Hi! I believe I can be of help with this issue.
First, let me say I can imagine how confusing this situation must be for you. Your boyfriend has moved, in speech at least, from boyfriend/girlfriend to talking about being your fiance. He wants to make this relationship his marriage. You are clearly a normal, caring, loving person. So you hear this and you understand it to mean a very specific type of commitment: marriage is a total commitment to each other. That is indeed how our society has always understood what marriage means traditionally.
And this is actually the key to my answer to you that you need to consider and think about. In fact, you may decide it will be worthwhile to print it out and read it together with your fiance at a Starbucks or some other neutral site. This is not an issue of right or wrong. It is an issue of values. You understand the emotional commitment and exclusivity of marriage to be exactly what it says and you are concerned that he does not.

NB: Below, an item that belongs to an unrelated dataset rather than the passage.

Relaxed crystal structures

Ni2VTe3 (P63/mmc), relaxed in r2SCAN:
{"group": "P6_3/mmc", "cell": {"a": 4.022, "c": 17.362}, "sites": [["V", "2a", 0, 0, 0], ["Ni", "4e", 0, 0, 0.1709], ["Te", "4f", "1/3", "2/3", 0.0897], ["Te", "2d", "1/3", "2/3", 0.75]]}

You are treating engagement as a warm up to the marriage. If he is going to say he wants to marry you and loves you, he needs to show you that this is true and real, now, not just after the wedding ceremony. All the rules apply in your eyes. There is an exclusive level of commitment in that relationship.
He is expressing different values. It is possible that he will feel differently when you two are married, but that is not certain. It could well be that his values are different on the level of monogamy that marriage requires. He might feel that close platonic friendships with members of the opposite sex, and even with ex-lovers, are allowed and not a violation.
He may agree with you that marriage does preclude these relationships and that he shares your values. But he may believe that the period before marriage is not a period of commitment. That is also a values question: you do not see the wedding ceremony as an on/off switch. And so you are concerned that if he is going to feel it is permissible to have these relationships now, this will not suddenly change when he is wearing a ring.
So, this is going to be a very pivotal discussion. I want you each to spend some time thinking about what marriage means to you and what your VALUES are. And see if they match. Because if there is a mismatch in the values between you, you need to know that now and decide if this problem is going to pop up continually and erode the closeness of your marriage. That one person sees the relationship to be one thing and require certain things and the other person sees it to be a different thing and require different things is not a good basis for a strong marriage.
BOTH of you need to understand that the central issue is that marriage is a BESTOWING of one's "specialness" to one human being. That includes sex, but is not just sex. It is emotional fulfillment, comfort, etc. It is the things that make a relationship "special". That means exclusivity. That means to you and to most people with traditional values that close friendships with people of the opposite sex are a violation. Now for the important point:
When one partner in a marriage feels that the other person has done something to lessen that relationship, the other person is actually being called upon to REAFFIRM the bond of "specialness" I refer to. I often see it in my office when husbands or wives are flirtatious at social events. Or that the spouse has a “friend” of the opposite gender that they feel is “just” a friend. The other spouse gets hurt. The real question is, even if the flirtation is innocent fun, why would the husband or fiance be MORE attached to that need for flirtatious fun than to their spouse’s discomfort with it? Even if the friend is just a friend, why would the husband or fiance be MORE attached to that need for the friend than to their spouse’s discomfort with it?
That's our question here. For this period of time, your fiance is acting more attached to these relationships than to your needs. Why? Your needs are the needs of his future wife. That is supposed to be special. You see, this is why these are values issues.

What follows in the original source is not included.